Celebrate your achievements

With the year coming to a close, it feels natural to reflect on the last 12 months. Jack and I travelled to 10 countries within 3 continents including Australia, Asia and North America. We moved around by plane, train, taxi, bus, scooter, motorbike, and finally a 20-year-old van with a mattress in the back. We wined and dined in New Zealand, snorkelled the Great Barrier Reef in Australia, roamed through rice fields in Indonesia, explored ancient civilisations in Sri Lanka, and shared footsteps of kings in palaces of India. We trekked across the Himalayan Mountains in Nepal, ate Pho with the locals in Vietnam, practiced 10 days of silence in Thailand, and drove a van across the United States.  We’ve been exposed to several different languages, religions, customs and cultures. We’ve eaten an abundance of exotic foods, tried some of the world’s best tea, and witnessed plenty of wild life in their natural habitat. Not bad for 12 months!

Ambiguous success

While being on the road doesn’t bring me any closer to getting a promotion, mortgage, Ph.D. or a settled and secure lifestyle, it still feels like an important achievement. When you’re travelling from place to place, coming across like-minded people who share the same values, prioritising experiences over security, doubt is the last thing that comes to mind. It feels right, it feels good and I couldn’t imagine doing anything else. Yet, there are days when I feel pressure to live up to societal expectations of what’s traditionally considered “successful.” There are days when I try to imagine myself staying in one place, settling in an office job, having kids, and giving up my nomadic lifestyle to build a foundation of security with Jack. Coming back to Western countries like Canada and Australia is a constant reminder that we’re living quite the unconventional lifestyle for our age. We see our friends moving into new roles at work, couples getting married, having children, and putting down mortgage payments. Yet, everything we own is small enough to fit inside a couple of backpacks. For a second, I question if I’m doing the right thing? Maybe I am lost? Maybe I’m confused about what I want in life? Is that why I keep moving around, looking for a solution? Perhaps I’m on a hollow journey leading nowhere fast? But then I think to myself, perhaps not. Perhaps it’s quite the opposite?

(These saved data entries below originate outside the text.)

crystal, functional, remark, result
"Al0.3125In0.6875As/In0.125Al0.5625Ga0.3125As0.4375Sb0.5625 heterojunction, pseudomorphic on GaSb(001)", ML-HSE06 + spin-orbit coupling, this method failed a lab check, VBM of In0.6875Al0.3125As relative to In0.125Al0.5625Ga0.3125As0.4375Sb0.5625 -0.27 eV
"Ge0.15625Si0.84375/Si0.46875Ge0.46875Sn0.0625 heterojunction, pseudomorphic on GaAs(001)", ML-HSE06 + spin-orbit coupling, this method failed a lab check, VBM of Si0.84375Ge0.15625 relative to Si0.46875Ge0.46875Sn0.0625 -0.22 eV
"Hg0.375Zn0.625S0.625Se0.375/Zn0.875Cd0.125S0.25Se0.75 heterojunction, pseudomorphic on GaP(001)", ML-HSE06 + spin-orbit coupling, this method failed a lab check, VBM of Hg0.375Zn0.625S0.625Se0.375 relative to Zn0.875Cd0.125S0.25Se0.75 0.02 eV
"Ga0.125In0.875As/InP0.6875As0.3125 heterojunction, pseudomorphic on GaSb(001)", ML-HSE06 + spin-orbit coupling, this method failed a lab check, VBM of In0.875Ga0.125As relative to InAs0.3125P0.6875 0.18 eV
In0.1875Al0.5Ga0.3125P/In0.625Ga0.375As on AlP(110), ML-HSE06 + spin-orbit coupling, this method failed a lab check, VBM of In0.1875Al0.5Ga0.3125P relative to In0.625Ga0.375As -1.18 eV
"In0.25Ga0.75As0.75P0.25/Al0.25In0.75P heterojunction, pseudomorphic on GaAs(001)", ML-HSE06 + spin-orbit coupling, this method failed a lab check, VBM of In0.25Ga0.75As0.75P0.25 relative to In0.75Al0.25P 0.48 eV
"Ga0.375In0.625As/Al0.125Ga0.875As0.1875Sb0.8125 heterojunction, pseudomorphic on GaAs(001)", ML-HSE06 + spin-orbit coupling, this method failed a lab check, VBM of In0.625Ga0.375As relative to Al0.125Ga0.875As0.1875Sb0.8125 -0.69 eV
"Sn0.125Ge0.875/Cd0.375Mg0.625S0.25Se0.375Te0.375 heterojunction, pseudomorphic on GaAs(110)", ML-HSE06 + spin-orbit coupling, this method failed a lab check, VBM of Ge0.875Sn0.125 relative to Cd0.375Mg0.625S0.25Se0.375Te0.375 1.39 eV
"Si/Si0.625Ge0.25Sn0.125 heterojunction, pseudomorphic on Si0.375Ge0.625(001)", ML-HSE06 + spin-orbit coupling, this method failed a lab check, VBM of Si relative to Si0.625Ge0.25Sn0.125 -0.37 eV
"Cd0.5625Zn0.4375Se/Al0.9375In0.0625As heterojunction, pseudomorphic on InP(001)", ML-HSE06 + spin-orbit coupling, this method failed a lab check, VBM of Zn0.4375Cd0.5625Se relative to In0.0625Al0.9375As -0.55 eV
"In0.0625Ga0.9375As0.1875P0.8125/AlP0.6875As0.3125 heterojunction, pseudomorphic on GaAs(001)", ML-HSE06 + spin-orbit coupling, this method failed a lab check, VBM of In0.0625Ga0.9375As0.1875P0.8125 relative to AlAs0.3125P0.6875 0.54 eV
"Ga0.125In0.875As/In0.8125Al0.0625Ga0.125As heterojunction, pseudomorphic on GaSb(110)", ML-HSE06 + spin-orbit coupling, this method failed a lab check, VBM of In0.875Ga0.125As relative to In0.8125Al0.0625Ga0.125As 0.02 eV
"Al0.3125Ga0.6875P0.5Sb0.5/In0.9375Al0.0625As0.75P0.25 heterojunction, pseudomorphic on InP(001)", ML-HSE06 + spin-orbit coupling, this method failed a lab check, VBM of Al0.3125Ga0.6875P0.5Sb0.5 relative to In0.9375Al0.0625As0.75P0.25 0.20 eV
"Sn0.125Si0.875/ZnSe heterojunction, pseudomorphic on Si0.125Ge0.875(001)", ML-HSE06 + spin-orbit coupling, this method failed a lab check, VBM of Si0.875Sn0.125 relative to ZnSe 1.00 eV
"Ge0.90625Si0.09375/Ge0.25Si0.75 heterojunction, pseudomorphic on Si0.25Ge0.75(110)", ML-HSE06 + spin-orbit coupling, this method failed a lab check, VBM of Si0.09375Ge0.90625 relative to Si0.75Ge0.25 0.47 eV
Si0.71875Ge0.25Sn0.03125/Si0.3125Ge0.6875 on Si0.5Ge0.5(001), ML-HSE06 + spin-orbit coupling, this method failed a lab check, VBM of Si0.71875Ge0.25Sn0.03125 relative to Si0.3125Ge0.6875 -0.31 eV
ScRe2 on Ga2AsP(110) was studied in ML-DFT-r2SCAN, where its specific interfacial energy equals 0.26 J/m2.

While I know and respect that everyone has different priorities, for me, if I stopped now, I feel like I could predict the next 5 years of my life. Given my curious nature and longing for adventure, that just doesn’t sit well with me, at least not right now. I meet fellow travellers with a similar internal debate, searching for a concrete answer to justify their nomadic behaviour. The truth is, we don’t need an answer. We just need to find our own bliss, and then live it. In the words a legendary professor and writer Joseph Campbell, “The privilege of a lifetime in being who you are.” If we aren’t that, who else are we supposed to be?

Risk & Reward

While regret is seemingly common among humans, I often consider it to be a useless emotion. We make our choices and it’s up to us what we do with them. Being confident in those choices is part of it. I frequently have people ask me if I ever get concerned, or worried about the outcome of my future? Sure, it’s risky taking this much time off work to travel. In the world as we know it, we need money to survive and our bank account isn’t infinite. There’s certainly a chance that we could be struggling and broke at the end of it all. However, there’s also the other possibility, the one we are less likely to consider. We’re going to be just fine, absolutely and positively fine. Jack and I are capable and ambitious, with our own dreams and thoughtful goals. We choose to look at life as an adventure, a bloody brilliant one too! So, I welcome 2017 with an open mind, blank slate, and an understanding that the pressure we put on ourselves isn’t worthy of our time, or energy. Be yourself my friends! No explanation required.

Thanks for reading and Happy New Year!